• _WHAT TO PRODUCE_:
Transcribe, word for word and without additions, each line below from the one containing "Nb 0.827 34.407 14.759" through the one containing "Nb 0.827 28.361 16.419", both ends included.

DATASET ENTRIES Start Marker

Relaxed surfaces of HfNb3C (Pnma)

Miller indices refer to the conventional cell with roughly a = 8.4 Å, b = 3.3 Å, c = 11.3 Å. A slab's termination, or an adsorbate's site, needn't be the most stable one. Unless it was free, the lattice is the bulk crystal's, which may come from another functional.

A (104) slab (16 C, 16 Hf and 48 Nb atoms), relaxed in r2SCAN:
80
Lattice="3.3066 0 0 0 35.6487 0 0 0 25.7672" pbc="T T F"
Nb 0.827 35.386 7.254
Nb 2.48 32.767 7.403
Nb 0.827 3.931 8.18
Nb 2.48 9.323 8.235
Nb 2.48 1.684 8.256
Hf 0.827 29.24 8.446
C 0.827 33.629 8.412
Nb 2.48 6.204 8.772
Hf 2.48 12.056 8.814
C 2.48 16.932 8.815
Nb 0.827 21.248 9.025
Hf 0.827 15.403 9.181
Nb 0.827 18.416 9.217
Nb 2.48 23.274 9.348
Nb 0.827 25.411 9.413
C 0.827 10.438 9.475
Nb 0.827 31.751 9.563
Hf 2.48 34.53 9.716
Nb 0.827 8.007 9.932
C 2.48 29.956 9.957
Nb 2.48 27.514 10.115
Nb 2.48 3.907 10.348
C 0.827 5.642 10.436
Hf 0.827 1.392 10.895
Nb 2.48 17.228 11.008
Nb 2.48 9.898 11.055
C 2.48 25.06 11.096
Nb 0.827 12.12 11.15
Hf 2.48 20.359 11.333
Nb 0.827 29.345 11.473
Nb 2.48 14.237 11.676
Hf 0.827 23.268 11.798
Nb 2.48 31.462 11.896
Hf 2.48 6.688 11.97
C 0.827 18.547 12.037
Nb 0.827 26.479 12.082
Nb 0.827 33.564 12.115
Nb 0.827 4.145 12.412
C 2.48 2.427 12.514
Nb 0.827 16.031 12.875
Nb 2.48 35.604 12.892
C 0.827 13.559 13.253
Nb 2.48 11.842 13.355
Nb 2.48 18.07 13.652
Nb 2.48 25.156 13.685
C 2.48 33.088 13.73
Hf 0.827 9.298 13.797
Nb 0.827 20.172 13.871
Hf 2.48 28.367 13.97
Nb 0.827 1.749 14.092
Nb 2.48 22.29 14.294
Hf 0.827 31.276 14.434
Nb 2.48 3.866 14.617
Nb 0.827 6.088 14.712
C 0.827 26.575 14.671
Nb 0.827 34.407 14.759
Hf 2.48 14.595 14.872
C 2.48 10.344 15.332
Nb 0.827 12.079 15.419
Nb 0.827 24.121 15.652
Nb 2.48 7.979 15.835
C 0.827 21.679 15.81
Hf 0.827 17.105 16.051
Nb 2.48 19.884 16.204
C 2.48 5.548 16.293
Nb 2.48 26.224 16.354
Nb 0.827 28.361 16.419
Hf 2.48 0.583 16.586
Nb 2.48 33.218 16.551
Nb 2.48 30.387 16.742
Hf 0.827 3.93 16.953
Nb 0.827 9.782 16.995
C 0.827 34.703 16.952
Hf 2.48 22.395 17.321
C 2.48 18.006 17.355
Nb 0.827 6.664 17.532
Nb 0.827 14.302 17.512
Nb 2.48 12.055 17.587
Nb 0.827 18.868 18.365
Nb 2.48 16.249 18.513

A (212) slab (20 C, 20 Hf and 60 Nb atoms), relaxed in r2SCAN:
100
Lattice="10.7224 0 0 4.0787 12.5757 0 0 0 25.976" pbc="T T F"
Nb 9.902 9.486 7.618
C 7.867 8.656 7.823
Nb 6.539 6.87 7.931
C 3.384 2.594 8.028
Nb 9.302 6.777 7.975
Nb 0.955 2.589 8.23
Hf 5.36 3.711 8.164
Nb 3.869 7.193 8.179
Nb 10.212 0.265 8.27
Nb 2.321 0.422 8.342
Nb 2.52 4.693 8.251
Hf 12.803 10.313 8.313
Nb 11.889 7.441 8.371
Nb 7.577 0.772 8.491
Nb 4.949 0.936 8.503
Hf 5.578 9.629 8.488
Hf 8.894 3.951 8.753

Relaxed structures: As

The amount of Pb in strained As was varied, by putting it in place of one As atom in cells of 32, 16 and 8 atoms. In each cell the atoms and the lattice normal to the strained plane relaxed.

As (R-3m), under +2.4% of biaxial strain in the (0001) plane, relaxed in rev-vdW-DF2 (VASP) (doubtful):
{"group": "R-3m", "cell": {"a": 3.907, "c": 10.163}, "sites": [["As", "6c", 0, 0, 0.229]]}

As (R-3m), under +2.4% of biaxial strain in the (0001) plane, relaxed in LDA (Quantum ESPRESSO):
{"group": "R-3m", "cell": {"a": 3.907, "c": 9.671}, "sites": [["As", "6c", 0, 0, 0.2306]]}

As (R-3m), under +2.4% of biaxial strain in the (0001) plane, relaxed in r2SCAN+D3(BJ) (GPAW):
{"group": "R-3m", "cell": {"a": 3.907, "c": 10.056}, "sites": [["As", "6c", 0, 0, 0.2274]]}

Pb substituting for As in As (R-3m), under +2.4% of biaxial strain in the (0001) plane, 3.12% Pb, relaxed in rev-vdW-DF2 (VASP):
{"group": "R3m", "cell": {"a": 15.629, "c": 10.402}, "sites": [["As", "3a", 0, 0, 0.2267], ["As", "9b", 0.0029, 0.5014, 0.7695], ["As", "9b", 0.0837, 0.1674, 0.4379], ["As", "9b", 0.0905, 0.1811, 0.9005], ["As", "9b", 0.1664, 0.0832, 0.1057], ["As", "9b", 0.1665, 0.0832, 0.5572], ["As", "9b", 0.1667, 0.3334, 0.5615], ["As", "18c", 0.0017, 0.2488, 0.2279], ["As", "18c", 0.0023, 0.2535, 0.7742], ["Pb", "3a", 0, 0, 0.7639]]}

Pb substituting for As in As (R-3m), under +2.4% of biaxial strain in the (0001) plane, 3.12% Pb, relaxed in LDA (CP2K):
{"group": "R3m", "cell": {"a": 15.629, "c": 9.765}, "sites": [["As", "3a", 0, 0, 0.2297], ["As", "9b", 0.0032, 0.5016, 0.7677], ["As", "9b", 0.0838, 0.1675, 0.4354], ["As", "9b", 0.0894, 0.1788, 0.902], ["As", "9b", 0.1664, 0.0832, 0.1037], ["As", "9b", 0.167, 0.0835, 0.5599], ["As", "9b", 0.167, 0.3341, 0.5633], ["As", "18c", 0.001, 0.2487, 0.2315], ["As", "18c", 0.0021, 0.2528, 0.7706], ["Pb", "3a", 0, 0, 0.7624]]}

Pb substituting for As in As (R-3m), under +2.4% of biaxial strain in the (0001) plane, 6.25% Pb, relaxed in rev-vdW-DF2 (VASP):
{"group": "R3m", "cell": {"a": 7.814, "c": 21.208}, "sites": [["As", "3a", 0, 0, 0.1133], ["As", "3a", 0, 0, 0.3803], ["As", "3a", 0, 0, 0.6154], ["As", "9b", 0, 0.5, 0.3856], ["As", "9b", 0.0015, 0.5007, 0.1104], ["As", "9b", 0.0059, 0.503, 0.89], ["As", "9b", 0.1742, 0.3484, 0.9513], ["Pb", "3a", 0, 0, 0.8791]]}

Pb substituting for As in As (R-3m), under +2.4% of biaxial strain in the (0001) plane, 6.25% Pb, relaxed in LDA (CP2K):
{"group": "R3m", "cell": {"a": 7.814, "c": 19.702}, "sites": [["As", "3a", 0, 0, 0.1148], ["As", "3a", 0, 0, 0.3813], ["As", "3a", 0, 0, 0.6158], ["As", "9b", 0.0015, 0.5008, 0.3841], ["As", "9b", 0.0054, 0.5027, 0.8865], ["As", "9b", 0.1678, 0.3356, 0.4461], ["As", "9b", 0.1762, 0.3524, 0.952], ["Pb", "3a", 0, 0, 0.8821]]}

DATASET ENTRIES End Marker

• _RESULT BELOW_:
Nb 0.827 34.407 14.759
Hf 2.48 14.595 14.872
C 2.48 10.344 15.332
Nb 0.827 12.079 15.419
Nb 0.827 24.121 15.652
Nb 2.48 7.979 15.835
C 0.827 21.679 15.81
Hf 0.827 17.105 16.051
Nb 2.48 19.884 16.204
C 2.48 5.548 16.293
Nb 2.48 26.224 16.354
Nb 0.827 28.361 16.419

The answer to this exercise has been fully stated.